ERIC Number: ED363509
Record Type: RIE
Publication Date: 1993-Apr
Effects of Instructional Differences among Ability Groups on Student Achievment in Middle-School Science and Mathematics.
Hoffer, Thomas B.; Gamoran, Adam
This paper analyzes the effects of ability grouping on middle school math and science achievement, attempting to account for these effects in terms of measurable classroom experiences of students. It is hypothesized that grouping effects operate through classroom instructional differences. Data collected from a national sample of public school students and teachers reveal large effects of group placement on 8th-to-9th grade achievement growth, and substantial track differences appear for several instructional variables.
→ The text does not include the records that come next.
N -12.57 -0.913 18.349
N -15.535 -0.338 18.343
N -14.607 4.693 18.337
N -14.542 -3.151 18.364
N -17.485 -2.55 18.403
N -9.612 -1.518 18.416
N -18.515 0.248 18.357
N -7.617 0.705 18.439
N -10.617 1.309 18.4
N -13.598 1.882 18.378
N -16.556 2.457 18.387
N -19.497 3.048 18.406
N -8.658 3.514 18.415
N -11.647 4.104 18.364
N -3.623 5.074 18.389
N -6.622 5.694 18.447
N -4.571 7.875 18.431
N -4.587 0.071 18.464
N -2.596 2.283 18.455
N -5.631 2.909 18.454
N -9.627 6.313 18.472
Ti -12.896 -2.577 19.523
Ti -15.791 -1.997 19.533
Ti -11.995 2.434 19.497
Ti -0.883 2.808 19.515
Ti -14.958 3.036 19.514
Ti -12.997 5.222 19.54
Ti -4.922 6.165 19.546
Ti -7.98 -0.923 19.558
Ti -10.929 -0.317 19.562
Ti -13.887 0.222 19.587
Ti -2.849 0.608 19.623
Ti -16.855 0.752 19.596
Ti -5.904 1.201 19.615
Ti -8.972 1.828 19.593
Ti -3.946 3.429 19.582
Ti -17.883 3.623 19.553
Ti -7.011 4.033 19.61
Ti -10.038 4.619 19.611
Ti -1.94 5.539 19.564
Ti -7.95 6.827 19.589
Ti -2.895 8.449 19.572
Ru -15.34 4.634 21.64
Ru -18.453 4.808 21.649
Ru -12.335 0.42 21.672
Ru -9.36 0.365 21.673
Ru -15.378 0.53 21.69
Ru -18.414 0.641 21.697
Ru -0.652 0.641 21.748
Ru -12.19 4.625 21.726
Ru -3.452 4.836 21.716
Ru -6.486 0.363 21.788
Ru -9.165 4.659 21.817
Ru -6.302 4.822 21.774
Al -10.859 -1.746 21.929
Al -13.932 -1.593 21.899
Al -17.003 -1.483 21.92
Ru -3.638 0.549 21.852
Al -13.752 2.548 21.922
Al -10.732 2.527 21.921
Al -16.845 2.63 21.941
Al -7.798 2.546 21.99
Al -4.996 2.647 22.024
Al -2.088 2.718 21.974
Al -19.919 2.755 21.967
Al -10.791 6.669 22.092
Al -4.99 6.977 22.1
Al -7.888 6.814 22.215
Al -16.953 -3.955 1.539
Ru -15.445 -1.885 1.535
Ru -12.421 -1.94 1.526
Al -16.936 0.242 1.5
Al -13.896 0.183 1.478
Al -10.906 0.153 1.509
Ru -15.396 2.305 1.542
Al -16.918 4.432 1.492
Al -13.887 4.377 1.503
Al -2.028 4.483 1.538
Ru -9.427 -1.965 1.602
Ru -18.442 -1.846 1.587
Al -7.956 0.171 1.6
Al -2.04 0.266 1.63
Ru -12.381 2.27 1.554
Ru -9.413 2.275 1.599
Ru -6.462 2.307 1.645
Ru -18.423 2.36 1.56
Ru -3.507 2.352 1.635
Al -10.881 4.363 1.596
Al -4.973 4.451 1.607
Ru -3.506 6.599 1.639
Al -5.012 0.217 1.678
Al -7.901 4.402 1.663
Ru -9.438 6.49 1.735
Ru -6.46 6.564 1.739
Al -13.918 -1.919 3.648
Ru -18.415 0.217 3.637
Ru -15.399 0.201 3.576
Ru -12.415 0.187 3.614
Ru -18.403 4.428 3.638
Ru -15.409 4.409 3.616
Al -16.92 -1.898 3.688
Al -10.934 -1.922 3.682
Ru -9.44 0.188 3.674
Ru -6.475 0.197 3.744
Ru -0.502 0.229 3.704
Al -19.887 2.328 3.73
Al -16.917 2.315 3.665
Al -13.908 2.303 3.656
Al -10.922 2.299 3.705
Ru -12.423 4.401 3.662
Ru -9.437 4.408 3.733
Ru -3.505 4.439 3.681
Ru -3.489 0.22 3.755
Al -7.949 2.308 3.762
Al -4.98 2.316 3.781
Al -1.999 2.325 3.753
Ru -6.453 4.427 3.752
Al -10.951 6.518 3.777
Al -7.951 6.534 3.838
Al -4.964 6.553 3.809
Al -16.852 0.192 5.617
Al -13.933 0.194 5.678
Al -10.929 0.214 5.733
Al -16.903 4.399 5.733
Al -13.923 4.424 5.745
Al -2.045 4.41 5.707
Ru -15.402 -1.933 5.762
Ru -12.419 -1.905 5.765
Ru -9.453 -1.892 5.834
Al -7.962 0.218 5.828
Al -1.969 0.21 5.84
Ru -15.416 2.305 5.756
Ru -12.438 2.322 5.777
Ru -9.451 2.335 5.844
Al -19.873 4.406 5.787
Al -10.955 4.432 5.805
Ru -18.384 -1.85 5.899
Al -4.977 0.208 5.864
Ru -18.393 2.23 5.859
Ru -6.469 2.324 5.894
Ru -3.482 2.301 5.881
Al -7.961 4.435 5.856
Al -4.958 4.42 5.855
Ru -9.464 6.545 5.895
Ru -6.457 6.533 5.908
Ru -3.467 6.522 5.865
Al -13.884 -1.919 7.83
Mn -18.365 0.145 7.804
Ru -15.505 0.154 7.787
Ru -12.451 0.24 7.777
Al -13.981 2.322 7.846
Al -16.805 -2.038 7.916
Al -10.932 -1.866 7.907
Ru -0.463 0.158 7.946
Ru -9.467 0.266 7.907
Al -16.849 2.336 7.891
Al -10.999 2.367 7.908
Ru -18.351 4.357 7.889
Ru -15.399 4.441 7.866
Ru -12.461 4.457 7.909
Ru -6.475 0.238 7.983
Ru -3.467 0.156 7.981
Al -1.997 2.195 7.998
Al -19.894 2.314 7.971
Al -4.953 2.306 8.023
Al -7.988 2.36 8.006
Ru -6.469 4.429 7.972
Ru -3.366 4.377 7.951
Ru -9.495 4.462 7.956
Al -7.98 6.538 8.019
Al -4.934 6.486 8.005
Al -10.971 6.581 8.001
Al -13.953 0.203 9.687
Al -11.04 0.359 9.813
Al -16.794 0.012 9.891
Al -16.811 4.366 9.895
Al -14.018 4.484 9.923
Al -1.861 0.07 10.005
Al -4.926 0.185 10.02
Al -7.985 0.35 9.983
Al -19.729 4.288 9.958
Al -1.951 4.266 10.012
Al -4.967 4.406 9.961
Al -11.104 4.502 9.993
Al -8.082 4.483 9.989
Ru -15.195 -1.994 10.065
Ru -12.355 -1.771 10.119
Ru -18.358 2.119 10.117
Ru -12.668 2.36 10.091
Ru -18.209 -2.04 10.155
Ru -9.482 -1.763 10.241
Ru -15.523 2.2 10.15
Ru -9.646 2.405 10.183
Ru -3.413 6.4 10.219
Ru -6.456 6.495 10.225
Ru -9.499 6.611 10.244
Ru -3.384 2.215 10.265
Ru -6.488 2.411 10.272
Ti -12.961 -2.578 12.297
Ti -16.009 -1.983 12.296
Ti -13.896 0.236 12.317
Ti -11.8 2.438 12.301
Ti -14.829 3.029 12.307
Ti -17.903 3.636 12.332
Ti -12.869 5.232 12.321
Ti -4.985 6.306 12.321
Ti -7.951 6.83 12.33
Ti -7.926 -1.064 12.352
Ti -10.878 -0.454 12.354
Ti -3.066 0.617 12.386
Ti -16.918 0.903 12.386
Ti -5.954 1.196 12.393
Ti -8.838 1.833 12.372
Ti -1.046 2.831 12.351
Ti -3.952 3.437 12.366
Ti -6.877 4.018 12.4
Ti -9.844 4.623 12.415
Ti -2.005 5.744 12.357
Ti -3.063 8.474 12.409
N -14.274 -1.444 13.449
N -12.214 0.744 13.44
N -16.263 -3.656 13.464
N -11.242 -2.082 13.473
N -17.268 -0.811 13.489
N -9.243 0.137 13.496
N -1.373 1.175 13.516
N -15.217 1.368 13.473
N -18.22 1.989 13.522
N -10.19 2.952 13.547
N -13.18 3.543 13.496
N -2.341 4.015 13.513
N -16.218 4.151 13.455
N -5.282 4.599 13.527
N -8.239 5.172 13.536
N -11.221 5.747 13.514
N -6.285 -0.469 13.565
N -4.312 1.772 13.553
N -7.229 2.362 13.576
N -3.326 6.813 13.561
N -6.304 7.393 13.574
Ti -14.591 -3.131 14.642
Ti -17.564 -2.515 14.688
Ti -9.576 -1.543 14.7
Ti -12.576 -0.928 14.671
Ti -15.574 -0.317 14.672
Ti -18.571 0.308 14.705
Ti -7.614 0.676 14.742
Ti -10.569 1.276 14.689
Ti -13.543 1.865 14.654
Ti -2.645 2.3 14.723
Ti -16.54 2.499 14.68
Ti -19.526 3.119 14.708
Ti -11.567 4.094 14.723
Ti -14.57 4.703 14.671
Ti -3.642 5.135 14.718
Ti -6.617 5.71 14.726
Ti -9.578 6.296 14.732
Ti -4.643 0.085 14.772
Ti -5.607 2.894 14.76
Ti -8.572 3.498 14.764
Ti -4.635 7.935 14.752
N -12.908 -2.603 15.906
N -15.885 -2.001 15.924
N -10.923 -0.39 15.933
N -13.903 0.209 15.909
N -16.881 0.811 15.93
N -11.913 2.415 15.932
N -14.895 3.016 15.915
N -17.876 3.628 15.932
N -12.911 5.236 15.934
N -7.935 -0.99 15.979
N -2.973 0.625 15.994
N -5.95 1.225 16.007
N -8.929 1.82 15.977
N -0.978 2.825 15.956
N -3.965 3.433 15.984
N -6.944 4.042 15.999
N -9.926 4.641 15.98
N -1.972 5.641 15.959
N -4.958 6.25 15.989
N -7.936 6.849 16.006
N -2.966 8.454 15.961
Ti -14.213 -1.464 17.145
Ti -13.266 3.558 17.148
Ti -11.241 -2.057 17.17
Ti -17.206 -0.874 17.169
Ti -6.283 -0.45 17.241
Ti -9.281 0.164 17.213
Ti -12.261 0.76 17.182
Ti -1.291 1.141 17.23
Ti -15.222 1.347 17.189
Ti -18.197 1.922 17.2
Ti -7.271 2.356 17.24
Ti -10.273 2.963 17.19
Ti -2.314 3.942 17.209
Ti -16.231 4.164 17.155
Ti -5.305 4.565 17.238
Ti -19.194 4.76 17.194
Ti -11.269 5.781 17.223
Ti -3.27 6.755 17.215
Ti -6.266 7.378 17.247
Ti -4.268 1.754 17.272
Ti -8.296 5.193 17.258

Adding the instructional variables to the achievement models shows that 75 percent of the high-ability group effect on science achievement, but only 17 to 33 percent of the mathematics track effects are accounted for by the instructional variables. The largest instructional effects on mathematics achievement are associated with emphases on problem solving and understanding principles (as opposed to computational mechanics), the pacing of the course, and the use of lectures to present the material. The largest effects on science achievement are found for measures of "inquiry-based" instruction, the use of lectures and small-group projects, and student assessments of the accessibility of the subject matter. (Author)
Publication Type: Reports - Research
Education Level: N/A
Sponsor: Office of Educational Research and Improvement (ED), Washington, DC.; National Science Foundation, Washington, DC.
Authoring Institution: Center on Organization and Restructuring of Schools, Madison, WI.; Northern Illinois Univ., De Kalb.